Ever lived through a fifteen-second earthquake?  Seemed way too long, didn’t it?
These are both facts to boggle the mind: imagining an area the size of Texas suddenly falling thirty feet over a period of just five minutes.  The volume of displaced water, splashing back from such a vast, sudden movement, was correspondingly enormous, of course, and all of you have seen some sort of footage of the result.
Surviving friends tell us they were on the coast, but needed to run inland to the gas station, or that they were far from their coastal home, safely stuck in freeway traffic, or that they were at the Institute office, foolishly clinging to computer terminals as the computers themselves slammed to the floor, glass from the windows raining all around.  People walked forty minutes across town to their houses, gathered up belongings, took a four-hour bus-ride to a city on the west coast, and thence a train to Tokyo.  People called their husbands, moments after the shock, and got through, only to lose contact twenty minutes later, as the tsunami took out the telephone towers. 

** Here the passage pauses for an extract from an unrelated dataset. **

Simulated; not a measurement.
{"formula": "V3MnRu2", "space_group": "P4/mmm", "property": "plasma frequency and Fermi velocity", "method": {"name": "r²SCAN", "program": "The DFT code and BoltzTraP2 26.3.1", "known_error": "In our tests on 28 metals, its plasma frequencies missed the measured ones by 13% in the median and were mostly too high, most of all in the magnets Fe and FeSn, at 1.7 and 2.6 times the measured."}, "notes": ["BoltzTraP2 interpolated the bands from 1496 irreducible k-points. The sums over the Fermi surface are at 300 K, without spin–orbit coupling. The plasma frequency is Drude's, unscreened. All electrons are taken to have one mean free path λ, which isn't calculated. Correlations that make electrons heavier are left out.", "These are the figures of the magnetic order that is given, and can change much with that order.", "The remaining notes are on the crystal's structure and ground state.", "r²SCAN can give a metal moments that are too large, or that the real one lacks, and can choose the wrong order."], "values": {"plasma_frequency_eV": 4.91, "rms_fermi_velocity_1e5_m_per_s": 3.79, "resistivity_times_mean_free_path_1e-16_ohm_m2": 8.37, "lowest_plasma_frequency_eV": 4.1, "highest_plasma_frequency_eV": 5.27, "resistivity_times_mean_free_path_along_best_axis_1e-16_ohm_m2": 7.21, "resistivity_times_mean_free_path_along_worst_axis_1e-16_ohm_m2": 12.4, "spin_polarisation_of_current_percent": 29}, "structure": {"cell": {"a": 2.986, "c": 8.942}, "sites": [["V", "1a", 0, 0, 0], ["V", "2g", 0, 0, 0.3385], ["Mn", "1d", 0.5, 0.5, 0.5], ["Ru", "2h", 0.5, 0.5, 0.1674]], "relaxed_in": "r²SCAN", "starting_structure": "a calculated one from the Alexandria database"}, "ground_state": {"method": "r²SCAN", "program": "dft", "energy_above_hull_meV_per_atom": 48, "magnetic_order": "ferrimagnetic"}, "notes_on_the_results": {"notes": ["The plasma frequency is 5.27 eV in the ab plane and 4.10 along c, with a root mean square of 4.91.", "The resistivity times λ is 7.21 × 10⁻¹⁶ Ω m² in the ab plane and 12.4 along c, with a harmonic mean of 8.37.", "The mean plasma frequency is 3.94 eV for the majority spin and 2.93 eV for the minority spin, which add in squares. In these sums the two spins have 0.64 and 0.22 states per eV and atom, with root-mean-square velocities of 3.52 and 4.50 × 10⁵ m/s. With one relaxation time, the current's spin polarisation is 29%, in favour of the majority spin."]}, "run_times": {"this_property": ["r²SCAN single point with band energies (6 atoms, 1,152 k-points, bands at 105 k-points, spin-polarised): 29 s on 4 vCPUs (AMD EPYC).", "r²SCAN single point with band energies, 7 runs (6 atoms, 1,152 k-points, spin-polarised): from 14 s (bands at 234 k-points) to 18 s (bands at 320 k-points) on 16 vCPUs (AMD EPYC), summing to 2.0 min.", "BoltzTraP2, band interpolation and Boltzmann transport, 4 runs (6 atoms, 14 bands): from 8 s (105 irreducible k-points) to 27 s (1,496 irreducible k-points) on 4 vCPUs (AMD EPYC), summing to 53 s.", "Together these used 37 vCPU-minutes."]}}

For a month or more afterwards there was electricity but no natural gas, meaning no hot-water heaters in chilly March, so no bathing for the world’s cleanest people.  Businesses stopped requiring workers to wear their good black suits; people wore hats a lot, and flu-masks; “it was like just after the War,” people said.  These are also the world’s most self-reliant people, who scorn assistance and would rather starve than admit to their neighbors they lost their job, now needing help. 
These are people who carefully plan what to do in case of disaster, and just where in the neighborhood to meet…only to have those meeting places washed way, and themselves along with them; people who built seawalls of reasonable size, only to have the walls themselves sink and the wave itself rise unimaginably high to overwhelm them.

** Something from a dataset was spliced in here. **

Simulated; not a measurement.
{"formula": "Mg16Al12S", "space_group": "R3m", "property": "plasma frequency and Fermi velocity", "method": {"name": "r²SCAN", "program": "The DFT code and BoltzTraP2 26.3.1", "known_error": "In our tests on 28 metals, its plasma frequencies missed the measured ones by 13% in the median and were mostly too high, most of all in the magnets Fe and FeSn, at 1.7 and 2.6 times the measured."}, "notes": ["BoltzTraP2 interpolated the bands from 891 irreducible k-points. The sums over the Fermi surface are at 300 K, without spin–orbit coupling. The plasma frequency is Drude's, unscreened. All electrons are taken to have one mean free path λ, which isn't calculated. Correlations that make electrons heavier are left out."], "structure": {"cell": {"a": 14.6, "c": 9.303}, "sites": [["Mg", "3a", 0, 0, 0], ["Mg", "9b", 0.094, 0.906, 0.4608], ["Mg", "9b", 0.116, 0.884, 0.8556], ["Mg", "9b", 0.1998, 0.8002, 0.0822], ["Mg", "18c", 0.0446, 0.3596, 0.331], ["Al", "9b", 0.2047, 0.7953, 0.5776], ["Al", "9b", 0.27, 0.73, 0.3544], ["Al", "18c", 0.1462, 0.48, 0.8124], ["S", "3a", 0, 0, 0.3699]], "relaxed_in": "r²SCAN", "starting_structure": "a calculated one from the Alexandria database"}, "values": {"plasma_frequency_eV": 3.04, "rms_fermi_velocity_1e5_m_per_s": 4.52, "resistivity_times_mean_free_path_1e-16_ohm_m2": 26.4, "lowest_plasma_frequency_eV": 2.75, "highest_plasma_frequency_eV": 3.18, "resistivity_times_mean_free_path_along_best_axis_1e-16_ohm_m2": 24.7, "resistivity_times_mean_free_path_along_worst_axis_1e-16_ohm_m2": 30.5}, "ground_state": {"method": "r²SCAN", "program": "dft", "energy_above_hull_meV_per_atom": 103, "magnetic_order": "none"}, "notes_on_the_results": {"notes": ["The plasma frequency is 3.18 eV in the ab plane and 2.75 along c, with a root mean square of 3.04. On their own k-mesh, these sums have 0.34 states per eV and atom at the Fermi level.", "The resistivity times λ is 24.7 × 10⁻¹⁶ Ω m² in the ab plane and 30.5 along c, with a harmonic mean of 26.4."]}, "run_times": {"this_property": ["r²SCAN single point with band energies, 9 runs (29 atoms, 5×5×5 k-mesh): from 26 s (bands at 26 k-points) to 4.8 min (bands at 891 k-points) on 16 vCPUs (Intel Xeon), summing to 19 min.", "BoltzTraP2, band interpolation and Boltzmann transport, 5 runs (29 atoms, 11 bands): from 3 s (26 irreducible k-points) to 7 s (891 irreducible k-points) on 4 vCPUs (Intel Xeon), summing to 21 s.", "Together these used 5.2 vCPU-hours."]}}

What will we see, when we go back? we wondered, wanting to see and know, but not wanting to look or ask.  Would the places we were fond of still exist?  What would be different? In Shiogama and Matsushima, though there were subtle changes, nearly every place we knew had cleaned up and kept on going, but then again, on shallow Matsushima Bay, they had only had chest-high water.  Only chest-high!  A year later, the worst-hit were still shuttered.  But Ishinomaki, right on the Pacific Ocean, was a different story, one for later pondering in this blog.